Independent Weekly managers plan to interview any interested Spectator ad reps with the intention of hiring two or three, Schewel said. However, the Independent will not be taking on any of the Spectator’s editorial staff, though they plan to pluck a few of their top freelance critics and columnists.

“We recognize the loyalty of the Spectator’s readers and advertisers, and we’re committed to serving them by making sure that the merged paper includes the best of the Spectator — especially its focus on the Raleigh scene and its tradition of excellent arts and entertainment coverage,” he said.

Schewel says his editorial staff is already large for a small paper and that the paper spends 20 percent of its budget on editorial. That puts it just above the industry average of 19.7 percent, according to the AAN Financial Standards Survey.

As part of CL’s efforts to help place laid-off employees, Skene invites AAN editors and publishers to contact him for information about Spectator staff at

Both Skene and Schewel concede that the Spectator’s strength has been its coverage of Raleigh’s culture and night life.

“Their strength was A&E, ours is investigative reporting and local politics,” said Independent Weekly Publisher Sioux Watson, who also noted that the Spectator often ran “canned stuff from (former CL headquarters in) Atlanta” rather than local stories. “That being said, they did a good job of finding local columnists and covering Raleigh’s music scene.”

“Each (paper) has a history and readership that’s different.” Skene said. “( Independent Weekly) tends to be heavier on a college academic readership with the Duke and UNC campuses. We’re probably heavier among business people and political people.”

Independent Weekly has always led The Spectator in revenue and circulation, Skene said. Schewel said he plans to start the newly merged Independent at its current circulation of 50,000 and increase it over the next two years.

Most Spectator advertisers will be offered continuing contracts in the surviving Independent if the merger is completed as planned.

“They need to pick up our base on the Raleigh side of the triangle,” said Skene. “We have 75 to 100 advertisers that they don’t have. They’re going to have to pick them up and blend our readers with their readers.”

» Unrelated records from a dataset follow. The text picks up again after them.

formula	space group	system	theory	E_form [eV per atom]	measured
orthorhombic CsPH2	Amm2	-	r²SCAN	-0.38	-
tetragonal Mn5Al8	I4/mmm	-	r²SCAN	-0.18	Mn5Al8 (R3m): formation enthalpy -40.8 kcal/mol (298 K)
Li7Sn3Te3I7	P4/mmm	-	r2SCAN+rVV10	-1.01	-
orthorhombic K3CoO4	Pnma	-	r2SCAN+U	-1.35	-
tetragonal Lu2MnPt2	P4/mbm	-	r²SCAN	-1.04	-
RbAlMoI7	Cmc21	-	r2SCAN+rVV10	-0.81	-
orthorhombic Ba3S2	Fddd	-	r2SCAN+rVV10	-1.89	-
rhombohedral RbSmTe2	R-3m	-	PBEsol	-1.38	-
orthorhombic CoP	Pnma	without spin polarization	r²SCAN	-0.50	CoP (Pnma): formation enthalpy -34 kcal/mol, or -0.737 eV/atom (298 K)
PbO	Cmc21	-	HSE06+D3	-1.00	PbO (phase not stated): formation enthalpy -217 kJ/mol (298 K)
cubic Na2LiSb	F-43m	-	HSE06	-0.55	-
PbBiO2F	P4/nmm	-	optB86b-vdW	-1.58	-
orthorhombic TiOI2	Imm2	-	HSE06+D3	-1.57	-
hexagonal Pt2In3	P6_3/mmc	-	r²SCAN	-0.55	-
TaW3	Fm-3m	-	PBE	-0.09	-
hexagonal Pd6AlGe2	P-62m	-	PBE	-0.60	-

Simulation summary

r²SCAN run on NaTiFeBiO₆ (No. 146) finished: D_calc = 6.286 g cm⁻³, ⟨dNN⟩ = 1.969 Å, a-axis lattice constant = 5.414 Å, c = 13.48 Å, average nearest-neighbor distance around Ti (CN = 6) = 1.977 Å
r²SCAN run on Mg3Ta2O8 (R-3m) finished: D_calc = 6.012 g cm⁻³, ⟨dNN⟩ = 1.910 Å, a-axis lattice constant = 6.087 Å, c = 14.53 Å, mean bond length between the Ta site and its 4 nearest neighbours = 1.860 Å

## gaseous Bi(NH2)3⁺, doublet, cation of: triamidobismuth
ωB97X-D3(BJ) results
shortest center-to-ligand Bi-N distance: 2.049 Å
longest center-to-ligand Bi–N distance: 2.220 Å
smallest ∠(N–Bi–N): 72 degrees
widest angle at bismuth between two Bi–N bonds: 94 degrees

PBEsol+DMFT run on CsCl-type AlFe, Ir(Al) center, on 1 of 16 sublattice sites finished: largest lasting moment of a d shell in the paramagnet = 0.592 μB, largest instantaneous moment of a d shell = 1.764 μB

Computed values

[one-shot HSE06 on r2SCAN+rVV10 orbitals and geometries] freestanding (001)-oriented Hf0.5Zr0.5O2 thin film 6 cation layers thick, cut from the ferroelectric orthorhombic Pca2_1 phase, polar axis c, Hf and Zr in alternate planes, with 1 H2O taken up on each face per 26 Å² cell, faces named by its polarization as cut (remark: the same calculation in r2SCAN+rVV10 missed its lab check; the film left that phase as it relaxed, and what it became depends on the search; rough, as the bare film leaves this phase): ΔE_ads per H2O vs. the bare slab (exothermic if negative) = -1.576 eV
[PBEsol on r2SCAN+rVV10 geometries] a free-standing (011) film of 8 cation layers cut from polar orthorhombic (Pca21) HfO2, polar axis c, with 1 × (O replaced by 2 F) on each face per 37 Å² cell (remark: not checked against measurements; includes the effect of the field from its faces' net charge; it may have no barrier to the lower form; rough, as the bare film leaves this phase; only metastable): total-energy change per oxygen atom of the bare film replaced by 2 F, with uptake of HF and release of H2O (exothermic if negative) = -1.889 eV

DFT results

## Li3Ag5 in P3m1, No. 156
PBEsol results
ΔH_f: -0.07 eV atom⁻¹

## WReSeTe3 in P3m1, No. 156
optB88-vdW results
remark: doubtful: it includes the strain energy of another functional's geometry
ΔH_f: 0.09 eV atom⁻¹

## Ge7Si in P3m1, No. 156
r2SCAN results
remark: doubtful: it includes the strain energy of another functional's geometry
ΔH_f: 0.01 eV atom⁻¹

## Co3Cu3Sn2 in R-3m, No. 166
LDA results
remark: doubtful: it includes the strain energy of another functional's geometry
ΔH_f: 0.13 eV atom⁻¹

## SnSi2O6 in C2, No. 5
PBEsol results
ΔH_f: -2.37 eV atom⁻¹

## NdCrSO6 in P-31c, No. 163
PBE+U results
ΔH_f: -2.36 eV atom⁻¹

## CaVAsBr in Pmm2
PBEsol results
ΔH_f: -0.60 eV atom⁻¹

## stannite-type Ag2ZnGeS4
r2SCAN results
ΔH_f: -0.46 eV atom⁻¹
measured: Ag2ZnGeS4 (phase not stated): formation enthalpy = -449.2 kJ/mol (298 K)

## YAl4N5 in Immm, No. 71
MACE-MPA-0+D3(BJ) (machine-learned potential) results
ΔH_f: -1.29 eV atom⁻¹

## Cd5Se2Te3 in I-4m2, No. 119
PBEsol results
ΔH_f: -0.44 eV atom⁻¹

## Mg2SiGeO6 in R3, No. 146
AM05 results
ΔH_f: -2.35 eV atom⁻¹

## Cu2Hg2N in P4/mmm, No. 123
PET-OMat-S (machine-learned potential) results
ΔH_f: 0.41 eV atom⁻¹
Simulation summary

hybrid DFT (HSE06) predicts that monoclinic Cu₂TiO₃ [P2₁/m] has a calculated energy gap of 2.28 eV.
r2SCAN+rVV10 predicts that hexagonal CsHg₂Zn₂Sb₃ [P6₃/mmc] has an average volume per atom of 30.9 Å3/atom.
p(2×1)-O/Mo(110) (0.5 ML, threefold hollow), surface Mo atom (bonded to 2 O and 10 Mo, and to Cl of the adsorbate; 1.1 Å below the adsorbate-free surface's top heavy atom) beside intact adsorbed TiCl4, adsorption density 0.89 nm⁻² | RPBE ΔSCF on r2SCAN+rVV10 geometries (remark: its lab check passed, but had no case like this; partly dissociated, with a bond stretched by over 18%; at best metastable, as a reacted form is lower) | Mo 3d5/2 core-electron binding energy (CEBE) from EF on a scale anchored to one measured line 228.23 eV | Mo 3d5/2 relative binding energy (substrate line set to zero) 0.34 eV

DFT results

compound, symmetry, system, method, remark, result
orthorhombic AgTi₂, "Cmmm, #65", -, v2-sregTM, -, computed band gap 0.00 eV
trigonal MoO₆W₂, "P3̄1m, #162", -, revTPSS, "doubtful: the average over energy may be far from the value at the Fermi level itself, and can even change the other way", density of states within about 0.2 eV of the Fermi energy 0.438 states/eV per atom
Nb3MoN4, P-6m2, +1.5% biaxial strain in the (0001) plane, r2SCAN, -, a 2.998 Å; c-axis lattice parameter 11.03 Å; density 8.327 g/cm3; mean nearest-neighbour distance 2.206 Å; smallest first-neighbour distance of molybdenum 2.188 Å; longest center-to-vertex distance in the Mo coordination polyhedron 2.188 Å
cubic Bi₄La₃Pt₃, "I4̄3d, #220", +2% biaxial strain parallel to (001), AM05, -, density of states within about 0.4 eV of the Fermi energy 0.796 states/eV per atom
Cr4Zn2CO, P-3m1, -, HSE06, not the ground state; doubtful, computed band gap 0.00 eV
tetragonal AgCoPt₄Ru₂, "P4/mmm, #123", -, PBEsol, -, density of states within about 0.2 eV of the Fermi energy 1.166 states/eV per atom; spin polarisation of the electronic states near the Fermi level -4.21 %; G_Hill 108.2 GPa; aggregate Young's modulus Y (VRH) 284.4 GPa; second-order elastic constant C11 353.1 GPa; second-order elastic constant C12 221.7 GPa
tetragonal As₄Cd₂InV, "I4̄, #82", -, TM, -, density of states within about 0.2 eV of the Fermi energy 0.124 states/eV per atom
YNbIr2Sb2, Pmn21, -, PET-MAD-S 1.6 (machine-learned potential), -, "G_Hill 55.09 GPa; aggregate Young's modulus Y (VRH) 144.2 GPa; ν_VRH 0.308; polycrystalline P-wave velocity 4.389 km s⁻¹; speed of sound (shear waves, polycrystal) 2.310 km s⁻¹; θD from the mean sound velocity 275.7 K"
cubic Cl₆Rb₂Re, "Fm3̄m, #225", -, LDA, -, maximum site-projected spin moment 1.673 Bohr magnetons
monoclinic O₈Sr₂Zr₃, "C2/m, #12", under 4 GPa, SevenNet-0+D3(BJ) (machine-learned potential), -, atomic volume 14.9 Å^3/atom
tetragonal Hf₄N₄Zr, "I4/m, #87", "-1.5% (001) biaxial strain, out-of-plane dimension fixed", r2SCAN, -, mean nearest-neighbour distance 2.193 Å; smallest first-neighbour distance of hafnium 2.182 Å; longest center-to-vertex distance in the Hf coordination polyhedron 2.253 Å
post-perovskite Fe2O3, Cmcm, -0.8% biaxial strain in the (001) plane, rigid-ion Morse (force field), -, E(ε) − E(0) 1.785 meV per atom; average in-plane stress (tensile positive) -4.036 GPa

First-principles data

Cu3CrTi4 [P4/mmm, #123] | PET-OMat-S (machine-learned potential) | E_form: -0.06 eV atom⁻¹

Among the Spectator advertisers that won’t be picked up by the new Independent are tobacco companies, putting the paper among a handful of other AAN weeklies that don’t accept cigarette advertising, despite its location in the heart of the top tobacco-producing state.

Watson said the Independent plans to ask Spectator readers what features they would like to see carried over into the merged paper.

Schewel noted that Watson, a 19-year veteran of Independent Weekly and the paper’s publisher since 1999, will continue as publisher of the merged weekly. “Sioux will be the perfect ambassador to the Spectator’s readers and advertisers,” he said.

Creative Loafing acquired the Spectator in 1997 from founder R. B. “Bernie” Reeves III. The paper published its first edition in November 1978.

Independent Weekly was founded in 1983 by Schewel and a number of other local citizens. The main office is in Durham with branch offices in Raleigh and Chapel Hill.